▶ _Your instructions_
Give the data again exactly, from its opening line through the line in which "Na 3.689 -2.095 -16.379" appears.

▶ _Stored data entries_
****************************************

Relaxed structures: Na6Ca3Ge3SeBr17

A second Se atom was put on Br sites at different distances from the first, in Se-doped Na2CaGeBr6. All runs used one cell of 30 atoms, in which the atoms and the lattice relaxed.

Na6Ca3Ge3SeBr17 (P1), spin-polarized, relaxed in HSE06:
30
Lattice="3.6829 6.3467 -0.0208 3.6684 -6.3383 -0.0123 0.0886 0.0132 -19.6687" pbc="T T T"
Br 4.925 -3.983 -18.467
Br 1.497 -2.21 -18.458
Br 4.741 -0.137 -18.455
Ca 3.727 2.122 -16.998
Na 3.733 -2.107 -16.391
Br 2.458 0.237 -15.118
Br 6.015 1.978 -15.131
Br 2.738 4.172 -15.127
Ge 3.728 -6.321 -13.678
Na 3.731 2.126 -13.096
Br 4.75 -4.372 -11.864
Br 1.269 -1.854 -11.853
Br 5.201 -0.107 -11.906
Ca 3.742 -2.092 -10.424
Na 3.745 6.29 -9.794
Br 2.879 0.064 -8.558
Br 2.408 3.962 -8.564
Se 2.558 -4.024 -8.471
Ge 4.193 2.146 -7.411
Na 3.74 -2.153 -6.467
Br 4.841 0.371 -5.466
Br 4.646 4.083 -5.456
Br 1.418 1.985 -5.268
Ca 7.321 0.06 -3.934
Na 3.564 2.157 -3.323
Br 5.982 -1.827 -2.106
Br 2.564 -4.284 -2.019
Br 2.23 -0.179 -2.031
Ge 3.599 -2.121 -0.593
Na 7.282 -0.001 -0.045

Na6Ca3Ge3SeBr17 (P1), spin-polarized, relaxed in PBEsol:
30
Lattice="3.6192 6.2908 -0.0021 3.6355 -6.3002 -0.0057 0.0212 -0.0057 -19.3027" pbc="T T T"
Br 4.822 -3.958 -18.128
Br 1.427 -2.213 -18.12
Br 4.626 -0.15 -18.113
Ca 3.62 2.087 -16.662
Na 3.629 -2.107 -16.058
Br 2.363 0.219 -14.839
Br 5.87 1.93 -14.837
Br 2.637 4.113 -14.836
Ge 7.248 -0.014 -13.398
Na 3.621 2.083 -12.836
Br 5.059 -0.138 -11.66
Br 4.629 -4.369 -11.63
Br 1.178 -1.847 -11.633
Ca 3.615 -2.116 -10.21
Na 3.613 6.243 -9.555
Br 2.758 -0.007 -8.365
Br 2.287 3.912 -8.405
Se 2.45 -3.995 -8.305
Ge 4.001 2.1 -7.197
Na 3.674 -2.151 -6.342
Br 4.789 0.323 -5.306
Br 1.494 1.942 -5.268
Br 4.57 4.041 -5.302
Ca 3.644 -6.241 -3.862
Na 3.561 2.134 -3.207
Br 5.926 -1.816 -2.067
Br 2.614 -4.248 -2.018
Br 2.223 -0.174 -2.01
Ge 3.598 -2.099 -0.564
Na 7.22 -0.007 -0.033

Na6Ca3Ge3SeBr17 (P1), spin-polarized, relaxed in r2SCAN:
30
Lattice="3.6522 6.305 -0.0168 3.6422 -6.2992 -0.0105 0.0729 0.0099 -19.6198" pbc="T T T"
Br 4.871 -3.983 -18.41
Br 1.453 -2.177 -18.401
Br 4.721 -0.129 -18.399
Ca 3.687 2.108 -16.944
Na 3.689 -2.095 -16.379
Br 2.434 0.211 -15.077
Br 5.968 1.981 -15.085
Br 2.675 4.145 -15.081
Ge 7.339 0.017 -13.655
Na 3.688 2.106 -13.087
Br 5.125 -0.094 -11.862
Br 4.729 -4.343 -11.818
Br 1.24 -1.873 -11.824
Ca 3.698 -2.086 -10.384
Na 3.707 6.247 -9.799
Se 2.513 -4.025 -8.461
Br 2.798 0.04 -8.518
Br 2.376 3.967 -8.529
Ge 4.139 2.122 -7.376
Na 3.706 -2.134 -6.484
Br 4.799 0.332 -5.422
Br 4.637 4.064 -5.414
Br 1.401 1.991 -5.265
Ca 7.272 0.056 -3.912
Na 3.554 2.14 -3.336
Br 5.955 -1.842 -2.085
Br 2.538 -4.254 -2.011
Br 2.237 -0.153 -2.024
Ge 3.584 -2.104 -0.585
Na 7.236 0.001 -0.064

Na6Ca3Ge3SeBr17 (P1), spin-polarized, relaxed in r2SCAN+D3(BJ)-ATM:
30
Lattice="3.6246 6.2623 -0.0142 3.6164 -6.2576 -0.0091 0.0621 0.0079 -19.5033" pbc="T T T"
Br 4.82 -3.974 -18.296
Br 1.422 -2.149 -18.288
Br 4.698 -0.128 -18.285
Ca 3.652 2.092 -16.837
Na 3.653 -2.084 -16.291
Br 2.416 0.19 -14.983
Br 5.926 1.979 -14.989
Br 2.628 4.115 -14.983
Ge 7.278 0.011 -13.564
Na 3.655 2.087 -13.018
Br 5.07 -0.082 -11.78
Br 4.706 -4.315 -11.738
Br 1.214 -1.878 -11.75
Ca 3.66 -2.076 -10.314
Na 3.674 6.207 -9.744
Br 2.747 0.037 -8.459
Br 2.361 3.954 -8.467
Se 2.488 -4.011 -8.411
Ge 4.087 2.108 -7.323
Na 3.672 -2.118 -6.456
Br 4.755 0.311 -5.378
Br 4.616 4.038 -5.373
Br 1.397 1.987 -5.249
Ca 7.22 0.057 -3.89
Na 3.533 2.124 -3.321
Br 5.919 -1.845 -2.071
Br 2.511 -4.222 -2.002
Br 2.232 -0.138 -2.013
Ge 3.563 -2.088 -0.578
Na 7.187 0.001 -0.078

Na6Ca3Ge3Se2Br16 (P1), close pair, relaxed in HSE06:
30
Lattice="3.8705 6.4227 0.1573 3.6422 -6.2909 -0.0748 -0.2191 -0.3562 -19.6324" pbc="T T T"
Na 7.115 -0.195 -19.539
Br 1.132 -2.55 -18.469
Br 4.607 -4.29 -18.439
Br 4.413 -0.434 -18.398
Ca 3.44 1.808 -16.927
Na 3.371 -2.448 -16.399
Br 2.163 -0.108 -15.084
Br 5.733 1.674 -15.035
Br 2.445 3.875 -15.025
Ge 7.108 -0.288 -13.644
Na 3.393 1.698 -13.046
Br 4.36 -4.724 -11.936
Br 5.038 -0.436 -11.801
Br 4.614 4.053 -11.807
Ca 3.222 -2.422 -10.648
Na 3.781 5.991 -9.59
Br 2.663 -0.426 -8.814
Se 2.931 -4.2 -8.328
Br 3.124 3.32 -8.081
Ge 5.096 2.887 -6.802
Na 4.087 -1.925 -6.64
Br 4.841 0.711 -5.504
Se 1.457 -2.108 -5.216
Br 1.432 2.269 -4.907
Ca 3.542 -6.087 -4.01
Na 3.645 2.384 -3.113
Br 6.017 -1.54 -2.085
Br 2.455 -4.197 -1.972
Br 2.181 -0.12 -2.021
Ge 3.522 -2.02 -0.628

Na6Ca3Ge3Se2Br16 (P1), close pair, relaxed in PBEsol:
30
Lattice="3.807 6.3526 0.1471 3.5967 -6.2309 -0.0614 -0.2284 -0.322 -19.2709" pbc="T T T"
Br 4.548 -4.217 -18.135
Br 1.099 -2.504 -18.114
Br 4.333 -0.404 -18.063
Ca 3.379 1.831 -16.62
Na 3.312 -2.411 -16.089
Br 2.087 -0.08 -14.818
Br 5.634 1.674 -14.763
Br 2.387 3.847 -14.752
Ge 7.028 -0.252 -13.382
Na 3.338 1.695 -12.8
Br 4.284 -4.664 -11.705
Br 4.55 4.036 -11.616
Br 4.948 -0.402 -11.527
Ca 3.173 -2.363 -10.422
Na 3.647 5.909 -9.419
Br 2.555 -0.405 -8.594
Se 2.938 -4.156 -8.164
Br 3.036 3.293 -7.976
Ge 5.027 2.898 -6.67
Na 4.067 -1.883 -6.512
Br 4.749 0.7 -5.376
Se 1.46 -2.066 -5.034
Br 1.437 2.255 -4.842
Ca 3.48 -6.008 -3.97
Na 3.595 2.328 -3.012
Br 5.892 -1.532 -2.056
Br 2.134 -0.154 -2.048
Br 2.446 -4.176 -1.935
Ge 3.518 -2.008 -0.622
Na 7.246 0.129 0.081

Na6Ca3Ge3Se2Br16 (P1), close pair, relaxed in r2SCAN:
30
Lattice="3.8186 6.3685 0.1382 3.613 -6.2493 -0.0786 -0.1574 -0.3317 -19.5706" pbc="T T T"
Br 4.619 -4.269 -18.392
Br 1.158 -2.498 -18.401
Br 4.46 -0.407 -18.343
Ca 3.464 1.815 -16.874
Na 3.392 -2.42 -16.384
Br 2.199 -0.116 -15.043
Br 5.746 1.691 -14.995
Br 2.442 3.858 -14.977
Ge 7.1 -0.283 -13.613
Na 3.415 1.694 -13.031
Br 4.416 -4.674 -11.871
Br 5.026 -0.401 -11.756
Br 4.623 4.007 -11.778
Ca 3.265 -2.39 -10.59
Na 3.754 5.93 -9.6
Br 2.671 -0.392 -8.761
Se 2.876 -4.201 -8.314
Br 3.033 3.349 -8.102
Ge 5.015 2.866 -6.803
Na 4.072 -1.909 -6.661
Br 4.759 0.674 -5.468
Se 1.437 -2.074 -5.206
Br 1.406 2.267 -4.919
Ca 3.498 -6.047 -4.014
Na 3.612 2.342 -3.134
Br 5.959 -1.57 -2.081
Br 2.429 -4.169 -1.98
Br 2.174 -0.103 -2.038
Ge 3.509 -2.003 -0.637
Na 7.27 0.147 0.045

Na6Ca3Ge3Se2Br16 (P1), close pair, relaxed in r2SCAN+D3(BJ)-ATM:
30
Lattice="3.7832 6.3212 0.1263 3.5858 -6.2064 -0.0821 -0.1169 -0.3194 -19.4332" pbc="T T T"
Br 4.621 -4.246 -18.278
Br 1.176 -2.454 -18.264
Br 4.483 -0.396 -18.219
Ca 3.481 1.815 -16.756
Na 3.415 -2.401 -16.282
Br 2.235 -0.129 -14.932
Br 5.76 1.701 -14.897
Br 2.449 3.832 -14.866
Ge 7.111 -0.271 -13.518
Na 3.446 1.688 -12.948
Br 4.454 -4.635 -11.78
Br 5.032 -0.372 -11.657
Br 4.637 3.973 -11.697
Ca 3.303 -2.362 -10.5
Na 3.742 5.882 -9.541
Br 2.673 -0.365 -8.685
Se 2.83 -4.194 -8.269
Br 2.963 3.348 -8.09
Ge 4.937 2.834 -6.779
Na 4.027 -1.898 -6.633
Br 4.68 0.653 -5.435
Se 1.406 -2.054 -5.177
Br 1.385 2.263 -4.905
Ca 3.452 -6.004 -4.008
Na 3.572 2.317 -3.121
Br 5.902 -1.576 -2.078
Br 2.391 -4.142 -1.975
Br 2.157 -0.091 -2.043
Ge 3.488 -1.988 -0.638
Na 7.213 0.142 0.011

Na6Ca3Ge3Se2Br16 (P1), middle pair, relaxed in HSE06:
30
Lattice="3.6972 6.4036 -0.0493 3.7271 -6.4205 0.142 -0.2452 0.2934 -19.4144" pbc="T T T"
Na -0.22 0.29 -19.4
Br 1.268 -1.942 -18.16
Br 4.493 0.171 -18.178
Br 4.706 -3.705 -18.111
Ca 3.426 2.46 -16.715
Na 3.518 -1.759 -16.051
Br 5.808 2.357 -14.855
Br 2.421 4.547 -14.95
Br 2.259 0.579 -14.848
Ge 3.372 -5.86 -13.117
Na 3.549 2.614 -13.017
Br 4.64 -4.035 -11.749
Br 1.001 -1.439 -11.621
Se 4.982 0.646 -11.258
Ca 3.493 -1.903 -10.31
Se 5.561 1.926 -9.33
Na 3.499 6.038 -9.246
Br 5.556 -2.579 -8.371
Br 2.5 -0.214 -8.206
Ge 3.726 1.945 -7.357
Na 3.884 -2.133 -5.848
Br 5.188 0.355 -5.488
Br 4.775 4.131 -5.407
Br 1.55 1.945 -5.223
Ca 0.092 -0.041 -3.822
Na 3.797 2.142 -3.291
Br 2.382 -0.186 -1.995
Br 2.729 -4.383 -1.911
Br 6.177 -1.922 -1.949
Ge 3.723 -2.143 -0.457

Na6Ca3Ge3Se2Br16 (P1), middle pair, relaxed in PBEsol:
30
Lattice="3.6483 6.3009 -0.0608 3.6944 -6.3272 0.1511 -0.2403 0.3253 -19.1121" pbc="T T T"
Na -0.206 0.319 -19.092
Br 1.252 -1.877 -17.872
Br 4.447 0.217 -17.895
Br 4.683 -3.607 -17.825
Ca 3.399 2.469 -16.449
Na 3.469 -1.712 -15.801
Br 5.734 2.319 -14.67
Br 2.38 4.524 -14.681
Br 2.176 0.6 -14.641
Ge 3.386 -5.805 -12.924
Na 3.524 2.544 -12.8
Br 4.645 -4.007 -11.475
Br 1.019 -1.402 -11.498
Se 4.962 0.63 -11.075
Ca 3.473 -1.859 -10.154
Se 5.476 1.995 -9.172
Na 3.473 6.032 -9.152
Br 5.532 -2.511 -8.214
Br 2.475 -0.246 -8.053
Ge 3.639 1.986 -7.202
Na 3.809 -2.077 -5.798
Br 5.131 0.37 -5.379
Br 4.665 4.05 -5.367
Br 1.521 1.928 -5.149
Ca 0.068 -0.039 -3.771
Na 3.758 2.077 -3.232
Br 2.346 -0.213 -1.995
Br 2.716 -4.321 -1.867
Br 6.103 -1.914 -1.912
Ge 3.702 -2.113 -0.454

Na6Ca3Ge3Se2Br16 (P1), middle pair, relaxed in r2SCAN:
30
Lattice="3.6679 6.3508 -0.0564 3.7082 -6.3739 0.1401 -0.2209 0.2998 -19.3777" pbc="T T T"
Br 4.702 -3.693 -18.068
Br 1.266 -1.9 -18.113
Br 4.517 0.19 -18.134
Ca 3.43 2.453 -16.682
Na 3.516 -1.742 -16.063
Br 2.396 4.522 -14.909
Br 2.259 0.561 -14.82
Br 5.805 2.36 -14.84
Ge 3.388 -5.818 -13.103
Na 3.543 2.574 -13.016
Br 4.673 -4.03 -11.68
Br 1.023 -1.458 -11.64
Se 4.968 0.64 -11.233
Ca 3.49 -1.889 -10.295
Se 5.518 1.945 -9.296
Na 3.492 6.018 -9.316
Br 5.554 -2.531 -8.349
Br 2.469 -0.222 -8.191
Ge 3.695 1.945 -7.333
Na 3.843 -2.115 -5.906
Br 5.141 0.336 -5.445
Br 4.741 4.096 -5.39
Br 1.512 1.946 -5.208
Ca 0.082 -0.04 -3.801
Na 3.773 2.11 -3.314
Br 2.379 -0.172 -1.989
Br 2.697 -4.347 -1.893
Br 6.149 -1.942 -1.931
Ge 3.709 -2.128 -0.461
Na 0.032 -0.006 -0.001

Na6Ca3Ge3Se2Br16 (P1), middle pair, relaxed in r2SCAN+D3(BJ)-ATM:
30
Lattice="3.6381 6.2984 -0.0637 3.6861 -6.326 0.1446 -0.2134 0.3173 -19.2679" pbc="T T T"
Br 4.673 -3.656 -17.957
Br 1.247 -1.842 -17.997
Br 4.509 0.213 -18.019
Ca 3.414 2.461 -16.587
Na 3.492 -1.717 -15.982
Br 5.777 2.358 -14.768
Br 2.352 4.502 -14.794
Br 2.233 0.558 -14.742
Ge 3.403 -5.784 -13.037
Na 3.532 2.533 -12.945
Br 4.695 -4.032 -11.552
Br 1.046 -1.459 -11.616
Se 4.948 0.639 -11.164
Ca 3.49 -1.869 -10.24
Na 3.493 6.019 -9.338
Se 5.475 1.964 -9.236
Br 5.56 -2.47 -8.295
Br 2.439 -0.229 -8.143
Ge 3.654 1.957 -7.281
Na 3.797 -2.092 -5.925
Br 5.084 0.323 -5.392
Br 4.701 4.058 -5.361
Br 1.471 1.952 -5.185
Ca 0.065 -0.036 -3.777
Na 3.734 2.083 -3.308
Br 2.363 -0.16 -1.979
Br 2.655 -4.311 -1.865
Br 6.107 -1.95 -1.906
Ge 3.685 -2.11 -0.46
Na 0.031 -0.003 -0.006

Na6Ca3Ge3Se2Br16 (P1), far pair, relaxed in HSE06:
30
Lattice="3.6329 6.5323 0.1134 3.698 -6.5692 0.0023 -0.317 -0.1719 -19.687" pbc="T T T"
Na 0.096 -0.121 -19.642
Br 4.627 0.666 -19.232
Br 4.599 -4.141 -18.339
Br 1.449 -2.2 -18.293
Ca 3.524 2.185 -16.985
Na 3.443 -2.351 -16.007
Br 2.304 0.188 -15.293
Br 5.711 1.821 -15.106
Br 2.473 4.175 -15.149
Ge 3.432 6.373 -13.521
Na 3.469 2.008 -13.129
Br 1.006 -2.051 -12.051
Br 4.47 -4.737 -11.968
Br 4.943 -0.336 -11.971
Ca 3.445 -2.424 -10.429
Na 7.094 -0.174 -9.617
Br 2.535 -0.251 -8.768
Br 5.749 -2.541 -8.654
Se 2.272 -4.305 -8.54
Ge 3.813 2.035 -7.426
Na 3.381 -2.176 -6.658
Br 4.351 4.09 -5.27
Br 4.711 0.006 -5.129
Br 3.971 -4.048 -3.9
Ca 3.406 6.154 -3.65
Na 3.561 2.014 -3.278
Br 2.236 -0.365 -2.178
Se 2.639 -4.588 -1.805
Br 2.619 4.314 -1.624
Ge 3.706 -2.447 -0.57

Na6Ca3Ge3Se2Br16 (P1), far pair, relaxed in PBEsol:
30
Lattice="3.5888 6.4153 0.1213 3.6643 -6.4574 -0.0093 -0.3096 -0.2012 -19.319" pbc="T T T"
Na 0.072 -0.127 -19.268
Br 4.499 0.617 -18.952
Br 4.545 -4.098 -17.976
Br 1.438 -2.189 -17.946
Ca 3.453 2.108 -16.682
Na 3.418 -2.387 -15.66
Br 2.246 0.136 -14.998
Br 5.639 1.664 -14.874
Br 2.484 4.062 -14.85
Ge -0.165 -0.189 -13.404
Na 3.469 1.917 -12.83
Br 4.442 -4.66 -11.772
Br 1.038 -2.055 -11.817
Br 4.901 -0.389 -11.727
Ca 3.427 -2.424 -10.214
Na 7.038 -0.206 -9.453
Br 2.548 -0.243 -8.587
Br 5.717 -2.561 -8.479
Se 2.271 -4.268 -8.369
Ge 3.745 1.953 -7.234
Na 3.376 -2.212 -6.515
Br 4.289 4.046 -5.185
Br 4.637 0.02 -5.045
Br 3.989 -3.922 -3.875
Ca 7.021 -0.353 -3.606
Na 3.493 2.032 -3.226
Br 2.228 -0.375 -2.15
Se 2.571 -4.492 -1.793
Br 2.593 4.303 -1.562
Ge 3.636 -2.336 -0.597

Na6Ca3Ge3Se2Br16 (P1), far pair, relaxed in r2SCAN:
30
Lattice="3.6002 6.4726 0.123 3.6784 -6.5167 0.0009 -0.3379 -0.1874 -19.6101" pbc="T T T"
Na 0.057 -0.134 -19.583
Br 4.551 0.635 -19.17
Br 4.547 -4.156 -18.246
Br 1.401 -2.176 -18.206
Ca 3.463 2.144 -16.905
Na 3.41 -2.364 -15.99
Br 2.271 0.145 -15.208
Br 2.424 4.123 -15.067
Br 5.661 1.777 -15.047
Ge 3.385 6.305 -13.451
Na 3.435 1.974 -13.072
Br 0.977 -2.065 -11.98
Br 4.448 -4.693 -11.911
Br 4.87 -0.334 -11.895
Ca 3.402 -2.42 -10.371
Na 7.028 -0.188 -9.616
Br 2.478 -0.26 -8.707
Br 5.7 -2.527 -8.599
Se 5.825 2.168 -8.388
Ge 3.741 1.989 -7.372
Na 3.374 -2.205 -6.621
Br 4.337 4.069 -5.233
Br 4.671 -0.029 -5.095
Br 3.996 -3.987 -3.932
Ca 3.384 6.122 -3.628
Na 3.524 2.011 -3.299
Br 2.251 -0.357 -2.157
Se 2.615 -4.537 -1.824
Br 2.621 4.278 -1.591
Ge 3.682 -2.409 -0.575

Na6Ca3Ge3Se2Br16 (P1), far pair, relaxed in r2SCAN+D3(BJ)-ATM:
30
Lattice="3.5691 6.4173 0.1375 3.6622 -6.4696 -0.0046 -0.3622 -0.2171 -19.4689" pbc="T T T"
Na 0.02 -0.157 -19.443
Br 4.482 0.585 -19.034
Br 4.491 -4.167 -18.109
Br 1.374 -2.171 -18.075
Ca 3.411 2.095 -16.781
Na 3.376 -2.369 -15.889
Br 2.231 0.103 -15.082
Br 2.376 4.069 -14.952
Br 5.606 1.728 -14.932
Ge 3.333 6.231 -13.345
Na 3.392 1.93 -12.965
Br 0.94 -2.09 -11.884
Br 4.415 -4.675 -11.824
Br 4.798 -0.351 -11.792
Ca 3.35 -2.432 -10.287
Na 6.956 -0.221 -9.554
Br 2.417 -0.285 -8.621
Br 5.646 -2.536 -8.524
Se 5.762 2.095 -8.302
Ge 3.677 1.93 -7.288
Na 3.365 -2.234 -6.569
Br 4.316 4.043 -5.19
Br 4.636 -0.061 -5.045
Br 4.001 -3.933 -3.928
Ca 3.37 6.085 -3.595
Na 3.509 2.003 -3.281
Br 2.254 -0.335 -2.134
Se 2.606 -4.49 -1.835
Br 2.63 4.236 -1.556
Ge 3.673 -2.37 -0.58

****************************************

▶ _Written response_
Relaxed structures: Na6Ca3Ge3SeBr17

A second Se atom was put on Br sites at different distances from the first, in Se-doped Na2CaGeBr6. All runs used one cell of 30 atoms, in which the atoms and the lattice relaxed.

Na6Ca3Ge3SeBr17 (P1), spin-polarized, relaxed in HSE06:
30
Lattice="3.6829 6.3467 -0.0208 3.6684 -6.3383 -0.0123 0.0886 0.0132 -19.6687" pbc="T T T"
Br 4.925 -3.983 -18.467
Br 1.497 -2.21 -18.458
Br 4.741 -0.137 -18.455
Ca 3.727 2.122 -16.998
Na 3.733 -2.107 -16.391
Br 2.458 0.237 -15.118
Br 6.015 1.978 -15.131
Br 2.738 4.172 -15.127
Ge 3.728 -6.321 -13.678
Na 3.731 2.126 -13.096
Br 4.75 -4.372 -11.864
Br 1.269 -1.854 -11.853
Br 5.201 -0.107 -11.906
Ca 3.742 -2.092 -10.424
Na 3.745 6.29 -9.794
Br 2.879 0.064 -8.558
Br 2.408 3.962 -8.564
Se 2.558 -4.024 -8.471
Ge 4.193 2.146 -7.411
Na 3.74 -2.153 -6.467
Br 4.841 0.371 -5.466
Br 4.646 4.083 -5.456
Br 1.418 1.985 -5.268
Ca 7.321 0.06 -3.934
Na 3.564 2.157 -3.323
Br 5.982 -1.827 -2.106
Br 2.564 -4.284 -2.019
Br 2.23 -0.179 -2.031
Ge 3.599 -2.121 -0.593
Na 7.282 -0.001 -0.045

Na6Ca3Ge3SeBr17 (P1), spin-polarized, relaxed in PBEsol:
30
Lattice="3.6192 6.2908 -0.0021 3.6355 -6.3002 -0.0057 0.0212 -0.0057 -19.3027" pbc="T T T"
Br 4.822 -3.958 -18.128
Br 1.427 -2.213 -18.12
Br 4.626 -0.15 -18.113
Ca 3.62 2.087 -16.662
Na 3.629 -2.107 -16.058
Br 2.363 0.219 -14.839
Br 5.87 1.93 -14.837
Br 2.637 4.113 -14.836
Ge 7.248 -0.014 -13.398
Na 3.621 2.083 -12.836
Br 5.059 -0.138 -11.66
Br 4.629 -4.369 -11.63
Br 1.178 -1.847 -11.633
Ca 3.615 -2.116 -10.21
Na 3.613 6.243 -9.555
Br 2.758 -0.007 -8.365
Br 2.287 3.912 -8.405
Se 2.45 -3.995 -8.305
Ge 4.001 2.1 -7.197
Na 3.674 -2.151 -6.342
Br 4.789 0.323 -5.306
Br 1.494 1.942 -5.268
Br 4.57 4.041 -5.302
Ca 3.644 -6.241 -3.862
Na 3.561 2.134 -3.207
Br 5.926 -1.816 -2.067
Br 2.614 -4.248 -2.018
Br 2.223 -0.174 -2.01
Ge 3.598 -2.099 -0.564
Na 7.22 -0.007 -0.033

Na6Ca3Ge3SeBr17 (P1), spin-polarized, relaxed in r2SCAN:
30
Lattice="3.6522 6.305 -0.0168 3.6422 -6.2992 -0.0105 0.0729 0.0099 -19.6198" pbc="T T T"
Br 4.871 -3.983 -18.41
Br 1.453 -2.177 -18.401
Br 4.721 -0.129 -18.399
Ca 3.687 2.108 -16.944
Na 3.689 -2.095 -16.379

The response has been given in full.